The list from the website has a great list of activities for younger children included below:


Outside time:

For infants:

  • Bring their pram outside for a walk or a story.

  • Lay a blanket on the grass for tummy time.

  • Enjoy bubbles, listen to music and sing together, talk about what you see outside.

  • Park the pram or hold your baby so they can watch an older sibling or other children play.

For toddlers:

  • Play ‘I spy’ (keep it simple, “I spy something blue”, “I spy something that moves”).

  • Collect rocks or leaves, then sort them by size, color, and shape.

  • Kick, roll, or toss a ball back and forth.

  • Dig in the dirt (don’t forget buckets, bowls, measuring cups, spoons, gardening tools, whatever you have!).

  • Play with sidewalk chalk: draw pictures, trace one another’s outline, and more.

  • Paint with water. Fill a cup with water and give your child a brush to “paint” the sidewalk, door, etc.

  • Blow bubbles.

  • Play “I’m going to catch you.”

  • Pretend to be the different animals you might see in your neighborhood: Birds, squirrels, rabbits, deer, etc.


Most play that happens inside the house can also happen outside, so if the weather allows, bring some blocks outside, read together outdoors, color, or paint a cardboard box in the yard or garden.


Physical Play: Little ones need to move and work their bodies…and voices. They will need opportunities to be loud, run, climb, and jump. This may happen outside or inside.
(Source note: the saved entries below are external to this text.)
* Zr2I5F (Amm2): r2SCAN+D3(BJ) mean atomic volume 37.7 Å³ per atom
* intermetallic MoNi7 (Fm-3m): PBEsol+DMFT largest local d moment surviving at long times in the paramagnet 0.416 μ_B, max. instantaneous d moment 1.795 μ_B, ratio of the quasiparticle effective mass to the band mass 1.804
* Li2InBS4 (Aem2): PET-MAD-S 1.6 (machine-learned potential) mean atomic volume 19.0 Å³ per atom
* intermetallic TaTi5Fe2 (P-4m2): PBEsol mean atomic volume 14.5 Å³ per atom
* Na2NbBr4I2 (I4/mmm): PBEsol+DMFT computed band gap E_g 0.00 eV
* intermetallic WCoRu3 (Cm), uniaxial [001] strain of +1%, laterally clamped: vdW-DF DOS within ~0.2 eV of E_F 1.024 states/eV per atom
* intermetallic Ba8Cd3Cu3Zn2 (P1): LDA DOS within ~0.4 eV of E_F 0.793 states/eV per atom
* Zn3SSeTe (Imm2), under uniaxial strain of -3% in the [010] direction: Stillinger-Weber (force field) mean atomic volume 23.6 Å³ per atom
* O (P4_2/mnm), at 4.5 gigapascals: PBEsol+D3 net magnetic moment μ 1.00 μB/atom
* intermetallic ScPt2Ga7 (I4/mmm), (110) plane strained biaxially by +2.4%, remaining dimensions unchanged: PBEsol DOS within ~0.2 eV of E_F 0.289 states/eV per atom, mean biaxial stress (tension positive) 5.268 GPa
* lithium tantalum oxide (Li7TaO6) (R3): PET-MAD-S 1.6+D3(BJ) (machine-learned potential) mean atomic volume 9.0 Å³ per atom
* GeSi6C (Amm2), uniaxial [001] strain of +1.5%, laterally clamped: r2SCAN DOS within ~0.2 eV of E_F 0.059 states/eV per atom, E_strained − E_unstrained 2.179 meV per atom, axial stress under uniaxial loading (tensile positive) 2.659 GPa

{"compound": "cubic HfPtBa2O6", "space_group": "Fm-3m", "system": "mobile electrons", "method": "HSE06 + SOC", "600 K Seebeck coefficient when doped to 1e+18 carriers per cubic centimeter [μV/K]": -721, "600 K Seebeck coefficient when doped to 1e+19 carriers per cubic centimeter [μV/K]": -522, "600 K Seebeck coefficient when doped to 1e+20 carriers per cubic centimeter [μV/K]": -326, "600 K Seebeck coefficient when doped to 1e+21 carriers per cubic centimeter [μV/K]": -143}
{"compound": "rhombohedral Tl2Rh3S2", "space_group": "R-3m", "method": "PBEsol + SOC", "plasma energy ħω_p [eV]": 2.9, "rms Fermi velocity [×10⁶ m/s]": 0.28, "Allen–Dynes logarithmically averaged phonon energy [meV]": 12, "ħω̄_2 [meV]": 17, "λ⟨ω²⟩ [meV²]": 230, "λ-weighted median phonon energy [meV]": 11}
{"compound": "tetragonal TlIO4", "space_group": "I4_1/a", "system": "hole-type charge carriers", "method": "HSE06 + SOC", "600 K Seebeck coefficient when doped to 1e+18 carriers per cubic centimeter [μV/K]": 800, "600 K Seebeck coefficient when doped to 1e+19 carriers per cubic centimeter [μV/K]": 601, "600 K Seebeck coefficient when doped to 1e+20 carriers per cubic centimeter [μV/K]": 402, "600 K Seebeck coefficient when doped to 1e+21 carriers per cubic centimeter [μV/K]": 200}
{"compound": "wurtz-kesterite SnZnLi2Se4", "method": "r2SCAN", "remark": "signs depend on the cell's orientation", "bare electronic contribution to r11 [pm/V]": 3.64, "bare electronic contribution to r21 [pm/V]": -1.62, "bare electronic contribution to r62 [pm/V]": -1.62, "bare electronic contribution to r31 [pm/V]": -1.38, "bare electronic contribution to r53 [pm/V]": -1.31, "bare electronic contribution to r42 [pm/V]": -0.68}
{"compound": "rhombohedral IrAuSe2", "space_group": "R-3m", "method": "r2SCAN", "formation energy from the elements [eV atom⁻¹]": -0.28}
{"compound": "chalcopyrite ZnSiP2", "space_group": "I-42d", "system": "T = 300 K", "method": "r2SCAN", "lattice thermal conductivity [W/mK]": 28, "lattice thermal conductivity κl in the absence of isotopic disorder [W/mK]": 29, "lattice thermal conductivity at a grain size of 100 nm [W/mK]": 7.3, "phononic thermal diffusivity [mm²/s]": 15, "volumetric heat capacity at constant volume [MJ/(m³ K)]": 1.83, "anharmonic phonon linewidth as a percentage of phonon frequency (weighted by heat capacity)": 0.62}
{"compound": "Lu2O3", "space_group": "Ia-3", "method": "r2SCAN", "phonon contribution to the Helmholtz free energy (T = 50 K) [meV atom⁻¹]": 58, "phonon contribution to the Helmholtz free energy (T = 100 K) [meV atom⁻¹]": 56, "phonon contribution to the Helmholtz free energy (T = 200 K) [meV atom⁻¹]": 45, "phonon contribution to the Helmholtz free energy (T = 298 K) [meV atom⁻¹]": 26, "phonon contribution to the Helmholtz free energy (T = 600 K) [meV atom⁻¹]": -69, "phonon contribution to the Helmholtz free energy (T = 1000 K) [meV atom⁻¹]": -252}
{"compound": "Sr2Ti6O11N2", "space_group": "Cm", "method": "r2SCAN", "remark": "signs depend on the cell's orientation", "piezoelectric strain tensor component d31 [pC/N]": -0.1, "piezoelectric strain tensor component d32 [pC/N]": 0.7, "piezoelectric strain tensor component d33 [pC/N]": 1.5, "piezoelectric strain tensor component d35 [pC/N]": -12.7}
## amorphous In-Ga-Zn-O (In:Ga:Zn = 1:1:2), O atom (bonded to 1 In and 3 Zn; 2.85 Å from the defect) at an O vacancy holding one H (charge -1; as H on metal; the missing O was bonded to 2 Ga and 1 Zn; nearest metals Ga at 1.6 Å, Zn at 2.0 Å, In at 3.0 Å, Zn at 3.2 Å and Zn at 3.4 Å)
LAK on r²SCAN geometries results
remark: such values missed their lab check; a learned potential made the glass; it may ionize in a larger cell; metals trap two of the electrons, and in HSE06 such forms are almost never as stable as charge +1; includes a lasting rearrangement of the glass
¹⁷O quadrupole coupling C_Q (eQV_zz/h): -2.29 MHz

## InGaZnO4 (amorphous), O atom (bonded to 4 In at 2.12 to 2.30 Å), melt-quench model no. 8, without defects
HSE06 on r²SCAN geometries results
remark: such values missed their lab check; a learned potential made the glass
¹⁷O quadrupole coupling C_Q (eQV_zz/h): -1.26 MHz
crystal  symmetry  system  theory  volume [Å³ per atom]
Ni2Cu4Al9  P-3m1  at 10 GPa  r²SCAN  13.2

Calculated properties

Compound & System & Theory & Remark & Result \\
\hline
fcc Cu Σ5(001) twist GB with H solute & GB solute coverage = 1.56 atoms nm⁻² & r2SCAN meta-GGA & this method missed its lab check & segregation energy from its most stable site in bulk Cu (negative if bound) (most stable site) -0.13 eV \\
polar orthorhombic (Pca21) HfO2 with Ce on 3.12% of the cation sites & stress-free, one quasi-random Hf31CeO64 cell & r²SCAN+rVV10 & - & mean static permittivity (at fixed strain) 21.5; static permittivity along the long axis a (at fixed strain) 19.2; static permittivity along b (at fixed strain) 23.3; static permittivity along the polar axis c (at fixed strain) 22.1 \\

Here are some ideas:

  • Turn on some music and have a dance party.

  • Put couch cushions on the floor and crawl, walk, or jump from one to the next (don’t touch the floor, it’s hot lava!).

  • Use a bedsheet as a parachute (open it wide and raise it up above your heads, then bring it down to the floor). For infants, raise and lower a light blanket over them while playing peek-a-boo.

  • Build a fort with sheets, blankets, couch cushions, pillows, chairs, and more. You can even “camp-out” indoors!

  • Create an obstacle course using furniture, pillows, and toys.


Quiet Play: Children (and you) will also need some quiet time each day. This is great for relaxing, recharging, and maybe even allowing you to get some work done.

  • Read together or independently (toddlers can flip through books and talk about what they see in the illustrations)

  • Coloring

  • Puzzles

  • Block building

  • Sorting objects

  • Pretend play with stuffed animals, dolls, trains, cars, or kitchen items for “playing house”

  • Stickers on paper – you can draw large shapes, letters, or numbers on paper and your child can line the shape with stickers

  • Tape on paper – you can cut short pieces of masking tape and your child can stick it to a piece of paper (sounds boring, but little ones love it).


Remember that one of the most favorite types of play for children is helping you with “real” work. Think about whether your toddler can help with meal preparation, setting the table, sorting or putting away laundry, cleaning up (for example, putting shoes in the closet) or putting new toilet paper rolls in a basket in the bathroom. These tasks may take a bit longer with our toddlers, but it’s fun for them and also teaches the value of cooperation.